Friday, September 11, 2015

Making It All Happen

The six steps I have been illustrating over the past six weeks are all fairly straight forward and very achievable, but they will take some time. However help is at hand:

Resources
I have mentioned the resources provided by the Project Management Institute and the Office of Government Commerce (now Axelos) but there are also some of my books that provide a more straight forward alternative:
 
If you want detailed guidelines for the implementation of all the things I’ve been talking about, they are all set out in Project Program and Portfolio Management in easy steps.

If you want guidelines for developing project management excellence, they are set out in Effective Project Management in easy steps.

If you are running agile project, then guidelines for developing agile project management excellence are set out in Agile Project Management in easy steps.

And last but not least if you are wondering where you will find the time to do it all then Effective Time Management in easy steps will provide you the answers.

So draw up a list of what you want to achieve and plan and manage the project like any other major business change. I say project but it could require a program (unless your organisation is already a good way up the capability maturity matrix) as it is likely to take several years to implement fully (and that by definition that should be a program not just a project).

Your Mission
I would like to leave you with one final point to consider: without the full commitment of your organisation (and that really does mean support from your very top management) none of this will happen, so I would suggest that’s your starting point. 

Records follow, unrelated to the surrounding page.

Nb-W-Mo compound Nb2WMo in C2/m; DFT-LDA; calculated E_g: 0.0 eV
Ta-Nb-V-Mn compound Ta2NbV3Mn6 in Cmmm; r2SCAN meta-GGA; lowest Γ-point phonon frequency excluding acoustic modes (imaginary reported as negative): 118.8 1/cm
Nb-Pd-Zn compound NbPd2Zn in I4/mmm; MACE-MPA-0 (machine-learned potential); Voigt–Reuss–Hill shear modulus: 51.59 GPa; VRH-averaged elastic modulus E: 139.3 GPa; elastic constant C11: 182.3 GPa; elastic constant C12: 143.9 GPa; elastic constant C13: 129.5 GPa; elastic constant C33: 225.5 GPa
CsTlIn2Br4 in P2/m; GGA-PBEsol; calculated lowest direct band-gap energy E_dir: 1.925 eV
Ge3CO8 in C2; SevenNet-0 (machine-learned potential) (remark: without LO-TO splitting); highest optical phonon frequency at Γ: 1014 1/cm
ZnAlPS in R3m, +1% biaxial strain in the (10-10) plane; PBE0-1/3; calculated lowest direct band-gap energy E_dir: 4.276 eV
Zn3CdGa2P2N8 in P1; r2SCAN meta-GGA (remark: without LO-TO splitting); highest optical phonon frequency at Γ: 947 1/cm
Cd5STe3Se in P1; PET-OMAD-S (machine-learned potential); volume: 31 Å^3/atom
Cu2ZnSiSe2Te2 in Fmm2; mTASK; conduction-band effective mass: 0.26 mₑ
Li3PTeSe3 in Cm; HSE06 hybrid DFT; volume: 24 Å^3/atom
Mg-La-Sc-Cd compound MgLaScCd in F-43m; HSE06 hybrid DFT; near-Fermi-level density of states (DOS, window half-width ≈ 0.2 eV): 0.858 states/eV per atom; Fermi-surface average of v_F: 3.154 10⁵ m/s; Voigt–Reuss–Hill shear modulus: 26.40 GPa; VRH-averaged elastic modulus E: 67.22 GPa; elastic constant C11: 66.51 GPa; elastic constant C12: 40.84 GPa
barium molybdenum zinc nitride Ba2MoZnN in P4/mmm; HISS; net magnetic moment μ: 0.4 μB/atom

Your mission, should you choose to accept it, is to produce a high-level plan for what you want to achieve, then sell the benefits of these best practices to your organisation. If you need any help I am always pleased to offer help or advice to fellow professionals and this is the URL of my web site should you wish to contact me: johncarroll.org.uk

Friday, September 04, 2015

Step 6: Portfolio Management Deployment

The final step in the deployment of best practices is the big one, portfolio management. Not many organisations have yet achieved this, so this is the area that can deliver real competitive advantage to any business.

Yet again it is absolutely essential to involve all the project and program managers in the process and yet again the steps are similar to those involved in deploying project or program best practices, with one main exception at step 2:

Step 1: Define and document a standard portfolio life cycle. This is my own particular take on a portfolio life cycle diagram:


Step 2: Set up a central project database, which is essential to the process.

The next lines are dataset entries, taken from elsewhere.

First-principles data

With r2SCAN, we obtain for Ca6SnO8 in Fm-3m an enthalpy of formation of -3.0 eV/atom.
Calculations on RbRe3As2 in C2/m with r2SCAN yield an enthalpy of formation of -0.2 eV/atom.
With r2SCAN, we obtain for LaCoAsH in P4/nmm an enthalpy of formation of -0.9 eV/atom.
With r²SCAN+U, we obtain for K3NaFe2O8 in P-3m1 an enthalpy of formation of -1.4 eV/atom.
Calculations on Mg2InPN4 in Pc with r2SCAN yield an enthalpy of formation of -0.9 eV/atom.
With r²SCAN+rVV10, we obtain for GaGeS3 in P-31m an enthalpy of formation of -0.5 eV/atom.
Calculations on In32C in Pm-3m (treated as non-magnetic) with r2SCAN yield an enthalpy of formation of 0.1 eV/atom.
With HSE06, we obtain for Ga27Sb26N in P1 an enthalpy of formation of -0.2 eV/atom.
With HSE06, we obtain for Li2Ba2HfSe5 in C2/m an enthalpy of formation of -1.8 eV/atom.
With r2SCAN, we obtain for olivine-type Mg2SiS4 an enthalpy of formation of -1.3 eV/atom.
With r2SCAN, we obtain for AgSbSeO2F6 in P2_1/c an enthalpy of formation of -1.8 eV/atom.
With r2SCAN, we obtain for SrAcCrO4 in I4mm an enthalpy of formation of -3.1 eV/atom.
Calculations on Sc6SiS4 in Cmcm with r²SCAN+rVV10 yield an enthalpy of formation of -1.8 eV/atom.
Calculations on ScCu2In5 in Cmcm with r2SCAN yield an enthalpy of formation of -0.1 eV/atom.
With HSE06, we obtain for Ca4Al6CrO16 in I-4 an enthalpy of formation of -3.0 eV/atom.
Calculations on Li2CdSnTe4 in I-42m with HSE06+D3 yield an enthalpy of formation of -0.6 eV/atom.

Step 3: Define the portfolio management processes to support the portfolio life cycle. These can be based on off-the-shelf standards such as the PMI's Standard for Portfolio Management, OGC's Management of Portfolios or a good book on the subject (such as my own Project Program and Portfolio Management in easy steps). This will put you on level 2 of the CMM matrix for portfolio management.

Step 4: Establish a portfolio office to maintain and develop the processes, or develop the program or project office into the role. This will put you on level 3.

Step 5: Define portfolio reporting standards and metrics and transfer them to the portfolio office to implement, support and maintain. This puts you on level 4.

Step 6: Task the portfolio office with optimising the processes and standards, which takes you to level 5.